General Hood remained at Palmetto, Georgia for a short time after which he started on his fatal march to Tennessee when he met with opposition at several points, one of them being Ringold Gap, which gave rise to the hymn so often sung in our churches: "Hold the Fort."
At Dalton on May 8th. this campaign opened and there were a few white soldiers and a considerable force of Negroes left to hold this place for the Federals.
On Hood's march a part of his force was sent to destroy this body at Dalton, this writer being with what was then known as the barefoot squad, which was in the rear.
Ringold and New Hope were two of the most important battles after leaving Dalton. Another battle that history gives no account of, and some will perhaps say that it was fought only in the imagination of this writer. This was the Battle of the Dead Angel between Cheatham's Division of the Confederate army, which was well fortified, and General Dan McCook's corps of the Union forces. This battle was fought some three or four miles west of Kennesaw Mountain on the 27th. of June.
After moving on to Tuscumbia and Florence, Alabama we lay there for six weeks awaiting supplies. Winter had set in and while at Tuscumbia we had our first snow fall. While laying over at these places the boys resorted to many things for pleasure, pastime and profit. This consisted mostly in chuck-a-luck and poker by day, and foraging by night, but few soldiers would take another's regular rations, and the soldier who would do it was considered a low down thief, but anything bought out of, or from a peddler's wagon was considered legitimate prey for any soldier. I will give one instance of a foraging escapade at night: I had drawn and eaten a full day's rations one morning but by night I was ready to eat again, but had nothing to eat, so I set out as soon as dark set in, to seek something to devour. At last I came to General Gist's Headquarters. He had acquired a pumpkin and his two Headquarters Negroes, cook and hostler, were cooking it.

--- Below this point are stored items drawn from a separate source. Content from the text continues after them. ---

Computed values

* a Ga vacancy with added 3 H near the interface of amorphous SiO2 on amorphous InGaZnO4 (model 2), 2.4 Å into the amorphous InGaZnO4 from interface 1: HSE (remark: one site in one model; includes a wider rearrangement of the stack; an unsure charge correction; not checked against measurements) binding energy (positive if bound) relative to 3 free H atoms (Fermi level at the VBM of amorphous InGaZnO4) 15.34 eV
* V_GaH_3 near the interface of amorphous HfO$_2$ on amorphous InGa$_3$Zn$_2$O$_8$, 3.0 Å into the amorphous InGa3Zn2O8 from interface 1: HSE (remark: one site in one model; includes a wider rearrangement of the stack; not checked against measurements) binding energy (positive if bound) relative to 3 free H atoms (charge 0 before and after) 12.12 eV, binding energy (positive if bound) relative to 3 free H atoms (Fermi level at mid-gap of amorphous InGa3Zn2O8) 12.59 eV, binding energy (positive if bound) relative to 3 free H atoms (Fermi level at the CBM of amorphous InGa3Zn2O8) 10.15 eV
First-principles data

At the r²SCAN+rVV10 level, orthorhombic Y3SbS (space group Pnma, No. 62) shows an yttrium 4d density of states at the Fermi energy per eV per yttrium atom of 0.55, an antimony 5s density of states at the Fermi energy per eV per antimony atom of 0.014, an antimony 5p density of states at the Fermi energy per eV per antimony atom of 0.049 and a sulfur 3p density of states at the Fermi energy per eV per sulfur atom of 0.051.
At the DFT-r2SCAN level, Mg6Pt5Ag (space group P2/m) shows a platinum 5d density of states at the Fermi energy per eV per platinum atom of 0.12 and a silver 4d density of states at the Fermi energy per eV per silver atom of 0.036.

W<sub>2</sub>TaN<sub>3</sub> (space group R32, #155), under biaxial strain of +3% in the (0001) plane by GGA-PBEsol -> V/N 10.7 Å^3/atom
Li6ZnO4 (space group P42/nmc), +1.5% biaxial strain in the (001) plane by rigid-ion Morse (force field) -> V/N 9.2 Å^3/atom
HfTiO4 (space group P21/m) by PET-OMat-S (machine-learned potential) -> V/N 11.0 Å^3/atom
Ti<sub>2</sub>ZrHfO<sub>8</sub> (space group Pm, #6) by CHGNet 0.3.0+D3(BJ) (machine-learned potential) -> V/N 11.6 Å^3/atom
zinc-blende Si<sub>0.5</sub>Ge<sub>0.5</sub> (space group F-43m, #216) by SCAN -> V/N 21.3 Å^3/atom
CoW (space group Pm-3m, #221) by EAM (force field) -> V/N 13.8 Å^3/atom
SnRb<sub>8</sub>GeS<sub>8</sub> (space group F-43m, #216) by GGA-PBEsol -> V/N 32.3 Å^3/atom
CoAl (space group C2/m, #12) by PET-OMat-S (machine-learned potential) -> V/N 12.8 Å^3/atom
CuOsZr<sub>2</sub> (space group P4/mmm, #123) by SevenNet-l3i5 (machine-learned potential) -> V/N 17.8 Å^3/atom
AgCrS2 (space group R3m), spins ferromagnetic by GGA-PBEsol -> V/N 17.4 Å^3/atom; vs observed: AgCrS2 (R3m): volume = 17.93 Å³/atom (4 K, diffraction)
InBNP (space group P3m1), at 4 GPa by GGA-PBEsol -> V/N 13.3 Å^3/atom
ordered In<sub>0.75</sub>Al<sub>0.25</sub>N (space group Pm, #6) by PET-MAD-S 1.6 (machine-learned potential) -> V/N 14.1 Å^3/atom
Sc2Al3BN6 (space group Cm) by r²SCAN -> V/N 10.8 Å^3/atom
ZrHfAl<sub>4</sub>C<sub>5</sub> (space group R3m, #160), under biaxial strain of -0.75% in the (0001) plane by GGA-PBEsol -> V/N 11.7 Å^3/atom
Pb<sub>2</sub>RbI<sub>5</sub> (space group I4/mcm, #140), under biaxial strain of +1.5% in the (110) plane by GGA-PBEsol -> V/N 38.8 Å^3/atom
Pd<sub>3</sub>Cu<sub>2</sub>Au<sub>4</sub>Sb<sub>3</sub> (space group P3m1, #156) by GGA-PBE -> V/N 21.1 Å^3/atom
3C-SiC, under biaxial strain of -3% in the (110) plane by GFN1-xTB (tight binding) -> V/N 10.8 Å^3/atom; vs observed: unstrained SiC (F-43m): volume = 10.35 Å³/atom (diffraction)
IrCo<sub>3</sub>Si<sub>4</sub> (space group R3, #146) by GFN1-xTB (tight binding) -> V/N 12.4 Å^3/atom
TaInO<sub>4</sub> (space group Cmmm, #65) by GGA-PBE -> V/N 12.7 Å^3/atom; vs observed: TaInO4 (P2/c): volume = 11.98 Å³/atom (diffraction)
B2 TiNi by MEAM (force field) -> V/N 13.5 Å^3/atom; vs observed: TiNi (P21/m): volume = 13.73 Å³/atom (diffraction)
Sn3PtSe8 (space group P-3m1), -0.8% biaxial strain in the (0001) plane by r²SCAN+rVV10 -> V/N 24.9 Å^3/atom
Al<sub>4</sub>Ga<sub>4</sub>Ni<sub>4</sub>Gd (space group I4/mmm, #139) by PBE+U -> V/N 14.6 Å^3/atom
Ga<sub>3</sub>Li (space group Pm-3m, #221) by LDA -> V/N 15.5 Å^3/atom
NiAgSrAs<sub>2</sub> (space group I-4m2, #119), under biaxial strain of -1% in the (001) plane by MACE-MPA-0 (machine-learned potential) -> V/N 20.2 Å^3/atom
InScYN<sub>3</sub> (space group Imm2, #44), under biaxial strain of -2.4% in the (001) plane by PET-OMAD-S (machine-learned potential) -> V/N 12.3 Å^3/atom
PbTaCSn (space group P3m1) by GGA-PBE -> V/N 22.1 Å^3/atom
VTaS<sub>5</sub> (space group Pm, #6) by PET-OMat-S (machine-learned potential) -> V/N 22.4 Å^3/atom
InCu<sub>2</sub>La<sub>2</sub> (space group P4/mbm, #127) by r²SCAN -> V/N 24.3 Å^3/atom; vs observed: volume = 24.39 Å³/atom (diffraction)
tetragonal double perovskite Sr2CdWO6 (space group I4/m), at 10 GPa by PET-OMat-S (machine-learned potential) -> V/N 13.3 Å^3/atom
ordered Ta<sub>0.5</sub>Nb<sub>0.5</sub>P (space group Pmm2, #25), under uniaxial strain of +0.8% in the [010] direction by PET-MAD-S 1.6 (machine-learned potential) -> V/N 15.9 Å^3/atom
V<sub>2</sub>Hf<sub>3</sub>S<sub>2</sub>Se<sub>8</sub> (space group P3m1, #156), under uniaxial strain of +2.4% in the [1-100] direction by PBE+D3(BJ) -> V/N 21.8 Å^3/atom
ordered GaAs<sub>0.5</sub>Sb<sub>0.5</sub> (space group R3m, #160), under uniaxial strain of +1.5% in the [0001] direction by GGA-PBEsol -> V/N 25.8 Å^3/atom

I watched the proceedings until I decided that it would be some time before the pumpkin would be mine, and as the night was very cold I returned to my own quarters to keep warm by the log fire. I made about three visits to General Gist's headquarters before those Negroes were ready to divide, as they took some of it out in a pan and cooled and ate it, then like good, honest Negroes rolled themselves in their blankets, and I thought would, as an Irishman once made the expression: "Soon be in the arms of Murphy." I roused up a pal and told him what I had treed. We got in sight of the fire and I had prepared two wooden hooks from some bushes. I gave my pal Charley one of the hooks and told him to walk on to one side of the fire, I would go on the other and we would lift the lid off the big, old time oven, then each of us would get a hook in the ears of the oven and walk away with it. Everything was going nicely until, as we were lifting off the lid it made a noise and the Negroes roused up and started shouting for the General. Charley dropped his side, and although I got hold of the oven, I could not run with it, and not wanting the General to get hold of me, I had to run and leave it. The General was from South Carolina. He was a good man, and incidentally one of the six Confederate Generals killed a short time after this occurrence at Franklin, Tennessee.
It was but a few days after this that this army took its leave from Florence and started for Nashville, Tennessee.